It is an extraordinarily difficult problem to transform scalar code into vector instructions. The only way to get even passable output from a vectorizing compiler is to write the code as vectors to begin with, such as with cross-platform assembly tools like Orc.
And even then you'll often end up significantly worse off than if you wrote the assembly by hand.
A run of Intel's compiler on the C versions of our DSP functions resulted in a grand total of one vectorization, which was done terribly, too.
The problem is that you used C, which doesn't have any syntax to represent meta-information about the problem you're trying to solve. When you write out C code to, say, add a list of numbers, it's hard for the compiler to optimize that. But it's very easy for the compiler when you tell it "sum this list of numbers".

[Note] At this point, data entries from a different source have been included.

Calculated properties

HISS predicts that LuFrS$_{2}$ (space group #166) has an elastic stiffness c44 of 27.13 GPa, a Poisson's ratio from the Hill-averaged bulk and shear moduli of 0.243, a longitudinal sound velocity v$_{l}$ (polycrystalline) of 3.625 km s⁻¹, a speed of sound (shear waves, polycrystal) of 2.112 km s⁻¹ and an elastic Debye temperature θ$_{D}$ of 228.4 K.
GGA-PBEsol predicts that TaNO (space group I41md) has an elastic stiffness c44 of 48.09 GPa, a Poisson's ratio from the Hill-averaged bulk and shear moduli of 0.351, a longitudinal sound velocity v$_{l}$ (polycrystalline) of 5.897 km s⁻¹, a speed of sound (shear waves, polycrystal) of 2.827 km s⁻¹ and an elastic Debye temperature θ$_{D}$ of 402.1 K.
SevenNet-0 (machine-learned potential) predicts that WSnZnO$_{6}$ (space group #163) has an elastic stiffness c44 of 82.37 GPa, a Poisson's ratio from the Hill-averaged bulk and shear moduli of 0.324, a longitudinal sound velocity v$_{l}$ (polycrystalline) of 5.852 km s⁻¹, a speed of sound (shear waves, polycrystal) of 2.989 km s⁻¹ and an elastic Debye temperature θ$_{D}$ of 439.6 K.
Experiment gives NbLiO3 (R3c) a Poisson's ratio of 0.25, a longitudinal speed of sound of 6.57 km/s (acoustic velocity for backward Brillouin scattering), a transverse speed of sound of 3600 m/s, or 3.6 km/s (single crystal, quasi-shear wave, about 5 deg from Z axis in Y-Z plane) and a Debye temperature of 571 K (single crystal, from elastic constants, niobium-rich crystal, from measured elastic constants). SevenNet-0 (machine-learned potential) predicts that ilmenite-type NbLiO$_{3}$ has an elastic stiffness c44 of 19.11 GPa, a Poisson's ratio from the Hill-averaged bulk and shear moduli of 0.320, a longitudinal sound velocity v$_{l}$ (polycrystalline) of 5.283 km s⁻¹, a speed of sound (shear waves, polycrystal) of 2.721 km s⁻¹ and an elastic Debye temperature θ$_{D}$ of 399.7 K.
Experimentally, Mn2SrGe2 (I4/mmm) has a Debye temperature of 346 K (polycrystal, calorimetric, linear Cp/T vs T^2 fit below 4 K). SevenNet-l3i5 (machine-learned potential) gives Mn$_{2}$SrGe$_{2}$ (space group #69) (remark: doubtful: it relaxed to a cell whose proportions differ from the given one's by over 8%) an elastic stiffness c44 of 41.27 GPa, a Poisson's ratio from the Hill-averaged bulk and shear moduli of 0.241, a longitudinal sound velocity v$_{l}$ (polycrystalline) of 3.984 km s⁻¹, a speed of sound (shear waves, polycrystal) of 2.325 km s⁻¹ and an elastic Debye temperature θ$_{D}$ of 286.5 K.
PET-OMat-S (machine-learned potential) predicts that Zr2Ti2CN3 (space group R3m) has an elastic stiffness c44 of 156.8 GPa, a Poisson's ratio from the Hill-averaged bulk and shear moduli of 0.252, a longitudinal sound velocity v$_{l}$ (polycrystalline) of 8.408 km s⁻¹, a speed of sound (shear waves, polycrystal) of 4.845 km s⁻¹ and an elastic Debye temperature θ$_{D}$ of 718.1 K.
PET-OMat-S (machine-learned potential) gives Co$_{8}$Mn (space group #139) an elastic stiffness c44 of 116.9 GPa, a Poisson's ratio from the Hill-averaged bulk and shear moduli of 0.286, a longitudinal sound velocity v$_{l}$ (polycrystalline) of 5.442 km s⁻¹, a speed of sound (shear waves, polycrystal) of 2.978 km s⁻¹ and an elastic Debye temperature θ$_{D}$ of 442.6 K.
r2SCAN meta-GGA predicts that InKF$_{3}$ (space group #148) has an elastic stiffness c44 of 6.21 GPa, a Poisson's ratio from the Hill-averaged bulk and shear moduli of 0.390, a longitudinal sound velocity v$_{l}$ (polycrystalline) of 3.481 km s⁻¹, a speed of sound (shear waves, polycrystal) of 1.481 km s⁻¹ and an elastic Debye temperature θ$_{D}$ of 188.6 K.
SevenNet-l3i5 (machine-learned potential) gives ZnPdHo$_{2}$ (space group #123) an elastic stiffness c44 of 16.59 GPa, a Poisson's ratio from the Hill-averaged bulk and shear moduli of 0.389, a longitudinal sound velocity v$_{l}$ (polycrystalline) of 3.326 km s⁻¹, a speed of sound (shear waves, polycrystal) of 1.420 km s⁻¹ and an elastic Debye temperature θ$_{D}$ of 170.5 K.
PET-OMat-S (machine-learned potential) predicts that AlNiScN (space group #129) has an elastic stiffness c44 of 71.72 GPa, a Poisson's ratio from the Hill-averaged bulk and shear moduli of 0.312, a longitudinal sound velocity v$_{l}$ (polycrystalline) of 6.849 km s⁻¹, a speed of sound (shear waves, polycrystal) of 3.580 km s⁻¹ and an elastic Debye temperature θ$_{D}$ of 506.8 K.
MACE-MPA-0 (machine-learned potential) predicts that ZrCd$_{2}$O$_{4}$ (space group #95) has an elastic stiffness c44 of 50.14 GPa, an ω$_{max}$(Γ) of the simulation cell of 620.6 cm-1, a Poisson's ratio from the Hill-averaged bulk and shear moduli of 0.363, a longitudinal sound velocity v$_{l}$ (polycrystalline) of 5.340 km s⁻¹, a speed of sound (shear waves, polycrystal) of 2.478 km s⁻¹ and an elastic Debye temperature θ$_{D}$ of 337.9 K.
PET-MAD-S 1.6 (machine-learned potential) gives MgHf2C (space group R3m) an elastic stiffness c44 of 28.96 GPa, a Poisson's ratio from the Hill-averaged bulk and shear moduli of 0.249, a longitudinal sound velocity v$_{l}$ (polycrystalline) of 4.094 km s⁻¹, a speed of sound (shear waves, polycrystal) of 2.367 km s⁻¹ and an elastic Debye temperature θ$_{D}$ of 298.4 K.
PET-OMAD-S (machine-learned potential) gives SnV$_{8}$ (space group #139) an elastic stiffness c44 of 41.47 GPa, a Poisson's ratio from the Hill-averaged bulk and shear moduli of 0.367, a longitudinal sound velocity v$_{l}$ (polycrystalline) of 5.612 km s⁻¹, a speed of sound (shear waves, polycrystal) of 2.571 km s⁻¹ and an elastic Debye temperature θ$_{D}$ of 358.9 K.
PET-OMat-S (machine-learned potential) gives InCo$_{3}$Sc$_{2}$ (space group #194) an elastic stiffness c44 of 12.95 GPa, an ω$_{max}$(Γ) of the simulation cell of 291.0 cm-1, a Poisson's ratio from the Hill-averaged bulk and shear moduli of 0.382, a longitudinal sound velocity v$_{l}$ (polycrystalline) of 4.738 km s⁻¹, a speed of sound (shear waves, polycrystal) of 2.068 km s⁻¹ and an elastic Debye temperature θ$_{D}$ of 278.0 K.
EAM (force field) predicts that ordered TaW$_{0.2}$Mo$_{0.8}$ (space group #123) has an elastic stiffness c44 of 102.7 GPa, a Poisson's ratio from the Hill-averaged bulk and shear moduli of 0.322, a longitudinal sound velocity v$_{l}$ (polycrystalline) of 4.837 km s⁻¹, a speed of sound (shear waves, polycrystal) of 2.479 km s⁻¹ and an elastic Debye temperature θ$_{D}$ of 323.3 K.
PET-OMat-S (machine-learned potential) gives K2Na2SeTe (space group P4mm) an elastic stiffness c44 of 10.17 GPa, a Poisson's ratio from the Hill-averaged bulk and shear moduli of 0.258, a longitudinal sound velocity v$_{l}$ (polycrystalline) of 3.369 km s⁻¹, a speed of sound (shear waves, polycrystal) of 1.924 km s⁻¹ and an elastic Debye temperature θ$_{D}$ of 198.8 K.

As I understand - and I may be mistaken - the problem is that it's very hard to make sure that the emitted code is correct in the presence of raw pointers à la C.
I am told that Fortran does better than C here; there is a reason it is still widely used in the scientific computing community, after all.
This is also part of the reasoning behind C99's new restrict keyword.
In many cases it can, but then you have to be sure that it keeps doing so. You can write test cases for that, but in many cases it's easier to verify by just using the instructions directly.
If you don't write the compiler, you have to make assumptions about when and how it can/will use those instructions, and often you assume wrong, particularly across compiler upgrades.
And even then you'll often end up significantly worse off than if you wrote the assembly by hand.
A run of Intel's compiler on the C versions of our DSP functions resulted in a grand total of one vectorization, which was done terribly, too.